Roxana-Mohammadian Molina Chief Strategy Officer of BLEND Network calls for action to address the lack of female investors.

New research by BLEND Network highlights the gender gap between male and female investors in terms of both number of investors and risk they are willing to take.

The financial services sector needs to do more to combat gender inequality in investment according to new research from BLEND Network, a leading property-backed P2P lender.

Fewer female investors

Speaking at the Women in Finance Summit yesterday in London, Roxana Mohammadian-Molina, chief strategy officer at BLEND Network, will say that the firm’s new research based on an analysis of the investing patterns of over 1,200 of its lenders revealed that not only are there significantly fewer female investors than male, but also that female investors emerge as more risk-averse than men.

Roxana argues that the wealth management sector needs to embrace change to encourage more women to invest. A recent study by Warwick Business School has shown that women are better investors than men, with the men who invested achieving 0.14% above the performance of the FTSE 100 compared to 1.94% for women.

>See also: To empower female businesswomen, we need to break down the myth of the self-made entrepreneur

 Roxana believes that BLEND Network’s research underlies a deeper set of issues within the financial services sector, including financial management not being widely taught in schools, a lack of female role models working in the financial services industry and the continued existence of the ‘Old Boys Club’, all barriers to women entering the profession.

She also argues that within this climate women need to take the initiative and do more to challenge the status quo and drive change within the industry. She sets out the following key recommendations to help unlock the power of women investors:

 · Create supportive networks: Women should not pursue this change alone but should network to create supportive communities in which they feel free to share information, experience and advice. These communities, either online or person, will provide safe spaces to encourage women to discuss money, from unpicking jargon to making recommendations for the best wealth advisors for women.

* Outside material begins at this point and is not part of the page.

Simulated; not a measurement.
{"formula": "BiSb3Se6", "space_group": "P2_1/m", "property": "point defect", "of": {"defect": "interstitial Sb"}, "method": {"name": "HSE06 supercell at one k-point, with the atoms held where r²SCAN+rVV10 left them after a search in PBEsol, and corrected for its size", "program": "VASP 6.6.1, with our DFT code for the band gap and the permittivities, and pydefect 0.10.1 for the correction"}, "notes": ["Charges from +3 to +1 were calculated, in a supercell of 60 atoms whose images lie 11.9 Å apart. There, at one mean-value k-point, away from Γ, VASP relaxed 13 defect structures with PBEsol, and then, with r²SCAN+rVV10, the best at each charge that the defect held. A relaxation stops, often at its first step in the second functional, once it is predicted to gain under 4 meV more in the first or 8 meV in the second, and that gain is counted. One that runs out of steps may have up to 50 meV left. The size correction (after Kumagai and Oba) uses a static permittivity of 31 to 135 by axis.", "Only its likeliest places were calculated, so a lower one may have been missed. Only the nearest neighbours are listed, so longer bonds may be left out.", "The remaining notes are on the crystal's structure and ground state.", "The ground state's band edges weren't searched for again with spin–orbit coupling, so its gap with that may be too wide. The ground state's two gaps alone don't show whether spin–orbit coupling has inverted the bands.", "Without spin–orbit coupling, the gap in r²SCAN+rVV10 of a compound of Pb, Bi or Po can be far wider than the real one, as it is in PbTe and Bi₂Te₃.", "With spin–orbit coupling a gap in r²SCAN+rVV10 is usually too narrow, unless the bands are inverted, so it needn't be nearer the real one than the gap without."], "caution": "Some of these results are doubtful; see the notes after them.", "values": {"host_band_gap_eV": 0.83, "stable_charges": null, "transition_levels": [{"charges": "+3/+1", "above_valence_band_eV": 0.65, "below_conduction_band_eV": 0.17}, {"charges": "+1/0", "above_valence_band_eV": null, "below_conduction_band_eV": null}]}, "structure": {"cell": {"a": 11.912, "b": 4.034, "c": 12.282, "beta": 105.68}, "sites": [["Bi", "2e", 0.1757, 0.25, 0.4963], ["Sb", "2e", 0.3521, 0.25, 0.9323], ["Sb", "2e", 0.5865, 0.25, 0.6448], ["Sb", "2e", 0.9426, 0.25, 0.1678], ["Se", "2e", 0.1313, 0.25, 0.9836], ["Se", "2e", 0.2521, 0.25, 0.2946], ["Se", "2e", 0.5859, 0.25, 0.9066], ["Se", "2e", 0.6128, 0.25, 0.4397], ["Se", "2e", 0.7589, 0.25, 0.2428], ["Se", "2e", 0.975, 0.25, 0.6204]], "relaxed_in": "r²SCAN+rVV10", "starting_structure": "a calculated one from the Alexandria database"}, "ground_state": {"method": "r²SCAN+rVV10", "program": "our DFT code", "energy_above_hull_meV_per_atom": 23, "magnetic_order": "none"}, "notes_on_the_results": {"notes": ["VASP then ran HSE06 on three of the defect's structures and on the perfect cell, with the atoms held. Those are the states that were stable in r²SCAN or might become so, and the hybrid hasn't tested any other charge. The valence-band top is the perfect cell's highest level, moved by r²SCAN's step from its k-point to the true top, and the gap of 0.8 eV is HSE06's by our DFT code. These values leave out spin–orbit coupling, which narrows the ground state's gap by 0.24 eV.", "The study in r²SCAN has these doubts. No charge more negative than +1 was calculated. The defect may rearrange again to take more carriers, so which of those are stable isn't known. The hybrid ran only on its structures, so a level beside a charge of 0 isn't settled here either.", "As the Fermi level rises through the gap, the defect's charge seems to go from +3 to +1, then 0. (+3/+1) lies 0.65 eV above the valence-band top and 0.17 eV below the conduction-band bottom. It takes more than one electron at once (negative U), and there the charge +2 lies 0.17 eV higher by a hydrogen-like estimate. (+1/0) is shallow: no supercell had that charge, and a hydrogen-like model with a calculated band mass of 0.21 free-electron masses binds it by under 0.01 eV. No negative state was found to be stable in the gap.", "Counting from the valence-band top, the study from r²SCAN+rVV10's energies, in the same gap, has (+3/+1) at 0.68 eV; (+1/0) shallow, under 0.01 eV from the conduction-band bottom by a hydrogen-like model. Not all of that study's levels are settled.", "At a charge of +3, it has 5 Se at 2.61 to 2.95 Å. At a charge of +1, it has 3 Se at 2.60 to 3.00 Å and 1 Sb at 2.85 Å, and one Se atom has moved 1.3 Å away from it.", "No run was made at a charge of 0, so a deeper state there isn't ruled out. No run was made at a negative charge, since the search stops where PBEsol shows no level of the defect's own for more electrons, so such a state isn't ruled out. The search stops at a charge of +3, though the defect has more electrons to lose. So a level may be missing where the Fermi level is low."], "on_the_method": {"known_error": "This sort of defect wasn't checked systematically, but donors' levels deeper than 0.1 eV were 0.3 eV from measured ones on average, and anion vacancies' 0.5 eV."}}, "run_times": {"this_property": ["Our DFT code, r²SCAN single point, 2 runs (20 atoms): 9 s (18 k-points) and 41 s (72 k-points) on 4 vCPUs.", "Our DFT code, r²SCAN single point with band energies, 2 runs (20 atoms, 48 k-points): 61 s (bands at 26 k-points) and 90 s (bands at 101 k-points) on 4 vCPUs (Intel Xeon 6975P-C).", "Our DFT code, r²SCAN single point with band energies (20 atoms, 48 k-points, bands at 53 k-points): 3 s on one H100 GPU.", "Our DFT code, HSE06 single point with band energies (20 atoms, 36 k-points, bands at 7 k-points): 2.4 h on 32 vCPUs (Intel Xeon).", "Our DFT code, r²SCAN single point with band energies (20 atoms, 36 k-points, bands at 4 k-points): 65 s on 4 vCPUs (Intel Xeon).", "Our DFT code, r²SCAN DFPT Γ-point phonons, permittivity and Born charges with their ground state (20 atoms, 48 k-points, 144-point k-mesh for the density and further k-points of its own for the field's response): 6.9 min on 16 vCPUs (AMD EPYC).", "Our DFT code, r²SCAN DFPT Γ-point phonons with their ground state (20 atoms, 180 k-points): 5.4 min on 16 vCPUs (AMD EPYC).", "pydefect, finite-size charge corrections, 19 runs: 1 to 2 s each on 4 vCPUs, summing to 35 s.", "Its runs, timed or not, include those on the perfect crystal, and the semilocal search for the defect's structures."]}}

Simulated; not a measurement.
{"formula": "LaAg2InF8", "space_group": "P2/m", "property": "surface energy and band edges", "of": {"face": "(1 0 1)", "termination": "F, with F at 0.20 Å and 2 F at 0.41 Å beneath it as cut"}, "method": {"name": "r²SCAN on a slab, with HSE06 for the band edges that are marked so", "program": "dft", "known_error": "In our tests on ten faces, ionisation energies were on average 0.4 eV off in HSE06 and 0.8 in r²SCAN, and up to 1.1 and 1.7 too low (MgO), and seven faces' affinities 0.3 and 0.4 eV off on average, and up to 0.9 and 1.2; the surface energy is untested."}, "notes": ["The band edges are the crystal's own, and leave out the face's states in the gap.", "The cut breaks 7.3 Ag–F (2.59 Å), 3.6 In–F (2.18 Å) and 3.6 La–F (2.38 Å) bonds per nm², for the two new faces together.", "The slab is bare and stoichiometric. A learned potential (PET-OMat) chose its cut and starting positions, from which r²SCAN relaxed it, with its middle held. A reconstruction may have been missed.", "The remaining notes are on the crystal's structure and ground state.", "r²SCAN puts Cu's and Ag's filled d levels too high, so such a compound's gap is typically 1 to 2 eV too narrow, and can close."], "caution": "Some of these results are doubtful; see the notes after them.", "values": {"surface_energy_J_per_m2": null, "ionisation_energy_eV": 7.14, "electron_affinity_eV": 4.94, "ionisation_energy_hse06_eV": 8.21, "electron_affinity_hse06_eV": 4.52, "gap_at_face_eV": 1.77, "filled_surface_states_above_valence_top_eV": 0.43, "tensile_surface_stress_averaged_over_directions_N_per_m": 1.7, "outer_atoms_move_out_from_slab_middle_A": {"F": 0.06}}, "structure": {"cell": {"a": 3.922, "b": 7.697, "c": 5.825, "beta": 91.8}, "sites": [["Ag", "2i", 0, 0.2724, 0], ["La", "1g", 0.5, 0, 0.5], ["In", "1h", 0.5, 0.5, 0.5], ["F", "2m", 0.0046, 0, 0.7367], ["F", "2n", 0.0265, 0.5, 0.2951], ["F", "4o", 0.4772, 0.2721, 0.7172]], "relaxed_in": "r²SCAN", "starting_structure": "a calculated one from the Alexandria database", "slab": {"atoms": 72, "thickness_A": 19.2, "surface_cell": {"a": 7.12, "b": 7.7, "gamma": 90.0}}}, "ground_state": {"method": "r²SCAN", "program": "dft", "energy_above_hull_meV_per_atom": 71, "magnetic_order": "none"}, "notes_on_the_results": {"notes": ["Relaxed in a learned potential, the crystal would itself distort in this face's cell. That may have lowered the surface energy by up to 0.04 J/m², so it isn't given as a value. The slab's free planes may have distorted too, so its other values are less sure.", "Relaxing moves F atoms by up to 1.2 Å, so the values are of a face that has rearranged, and may no longer end as it was cut.", "The surface energy isn't converged with thickness: a thinner slab gives 0.35 J/m².", "The surface stress isn't converged with thickness: a thinner slab gives 1.4 N/m."]}, "run_times": {"this_property": ["The learned potential PET-OMat, first guess at the structure, which DFT may not use (12 atoms): 6 s on 4 vCPUs (AMD EPYC).", "The learned potential PET-OMat, screening and relaxations of candidate slabs, 3 runs (at most 128 atoms): from 62 s (1 face) to 8.7 min (14 faces) on 16 vCPUs, summing to 12 min.", "r²SCAN relaxation in a fixed cell, 7 runs (cell with vacuum): from 32 s (48 atoms, 9 k-points, 10 steps) to 81 s (72 atoms, 9 k-points, 10 steps) on 16 vCPUs, summing to 5.6 min.", "r²SCAN single point, 8 runs (cell with vacuum): from 16 s (48 atoms, 9 k-points) to 41 s (72 atoms, 9 k-points) on 16 vCPUs (Intel Xeon), summing to 4.1 min.", "r²SCAN single point, 5 runs: from 12 s (12 atoms, 72 k-points) to 44 s (48 atoms, 4 k-points, cell with vacuum) on 4 vCPUs (Intel Xeon), summing to 2.3 min.", "r²SCAN single point with band energies, 3 runs (72 atoms, 9 k-points, bands at 16 k-points, cell with vacuum): 58 to 92 s each on 16 vCPUs (Intel Xeon), summing to 3.7 min.", "r²SCAN single point with band energies, 2 runs (12 atoms, bands at 1 k-point): 17 s (54 k-points) and 20 s (72 k-points) on 4 vCPUs (Intel Xeon).", "HSE06 single point with band energies (12 atoms, 72 k-points, bands at 2 k-points): 20 s on 16 vCPUs (Intel Xeon).", "HSE06 single point, 2 runs (48 atoms, 4 k-points, cell with vacuum): 91 s to 2.1 min each on 16 vCPUs (Intel Xeon).", "Together these used 8.1 vCPU-hours.", "These runs were for 4 cuts of its faces together."]}}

· Education is critical: As money management and investing are still not part of the national curriculum, women should educate themselves and spend time to understand the basics of financial management. Greater knowledge will lead to greater confidence, which will allow women to become less dependent on wealth managers and more independent when it comes to investing. Learning sooner rather than later is important as money management skills last a lifetime

 · Embrace the difference: A woman’s more risk-averse nature should be embraced. Female investment priorities are different, not inferior. Investing does not have to be full of risk to be successful and if women understand that their individuality is an asset, it will help encourage them to invest.

· Start small: Women need to spread the message and understand that you don’t need to be rich to be an investor. Women can start with the smallest amounts, e.g. £1 per day, and build up their confidence

 · Celebrate success: It is important for women to see and celebrate successful women in finance. To do this, and tackle the ‘Old Boys Club’ perception, it is important to change the composition of the financial services industry, as currently, only 10% of wealth advisors are women. Their positive stories will encourage other women to work in the industry and also to take action and see what they can achieve by investing.

>See also: UK’s top VCs revealed: 11 women to watch in investment

Roxana commented: “Money and investing should not be an issue that women shy away from but something they should take control of and master. With over half of women not ever holding an investment product there is a long way to go to encourage female investing. The private wealth sector needs to change in order to reap the benefits that increased female investment can bring. But women should not wait on the sidelines for this change to happen.

“They need to be proactive and seek to affect change themselves. Women no longer accept second best in the home or at work, and they should not accept second best in private wealth management either. Ladies take action!”